Of course, it doesn’t stop there. He claimed, in the same interview, that Hitler was left wing and that the word ‘racist’ was meaningless. His argument being that “When someone calls you racist, what they are saying is ”hmm, you actually have a point, and I don’t know how to answer it, so perhaps if I distract you by calling you a bigot we’ll both forget how enlightened your comment was.“” It was evasive, and it’s a common escape route for people in far right groups that are challenged. It turns those calling out racism in to attackers, rather than victims, for example.
With Morrissey now openly wearing a ‘For Britain’ badge, the controversy starts again. But this now isn’t new, this is just old.

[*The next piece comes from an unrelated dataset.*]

Computed values

We ran TM on the (100) surface of Y₂Rh₂Au in P4/mbm (10.7 Å thin film) and found that its computed Eg is 0.00 eV.
We ran HISS on Fe₈Ga in Immm and found that its computed Eg is 0.00 eV.
We ran RS-DDH on Cs2ZnSnTe2Se2 in C2 and found that its computed Eg is 2.60 eV.
When GaAl₄AsSb₄ in R3m is calculated with vdW-DF3-opt2, the computed Eg is 0.00 eV.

It pains me beyond belief to say that Morrissey, an idol and a hero of mine, is so far detached from the man I loved for singing “it takes guts to be gentle and kind” that I just don’t feel the ‘love’ anymore, or maybe I do, just “slightly less than I used to”.
But, vitally, where the love of the man has declined and gone, the love of the music remains.
I was discussing Morrissey after the image of him wearing the ‘For Britain’ badge appeared online and the question was put to me – “How can you listen to his music and not think about him and the things he stands for?”
It’s a good question. He is standing for the complete opposite of my beliefs now, some of which genuinely upset me. I viewed him as a hero, but would struggle to now. So how do I look past it? For me, it’s about separating the art from the artist, and allowing the meaning that the art has for me be the leading factor.
One of my favourite films is ‘American Beauty’. I also love ‘Seven’. Kevin Spacey is, obviously, a main actor in both. His alleged acts of sexual abuse won’t stop me enjoying those films. It doesn’t mean that I support him. I just don’t view the characters as ‘Kevin Spacey’.
With Morrissey, it’s even easier. I don’t need to think about Morrissey when I listen to his music. For me, as the listener, I now own those songs. ‘Asleep’, ‘This Charming Man’, ‘Life Is A Pigsty’…those songs belong to me. How? Because of the meaning I have put to them. The emotional connection I have between myself and the songs is purely that – it’s between me and the music. I’ve created my own personal meaning behind them that doesn’t need to link to Morrissey. And that’s simply how I continue to love the music of the man, whilst continuing to no longer agree with him. I know that won’t be for everyone, but the songs mean too much for me to just let them go.
And, finally, if nothing else…you can always think of Johnny Marr.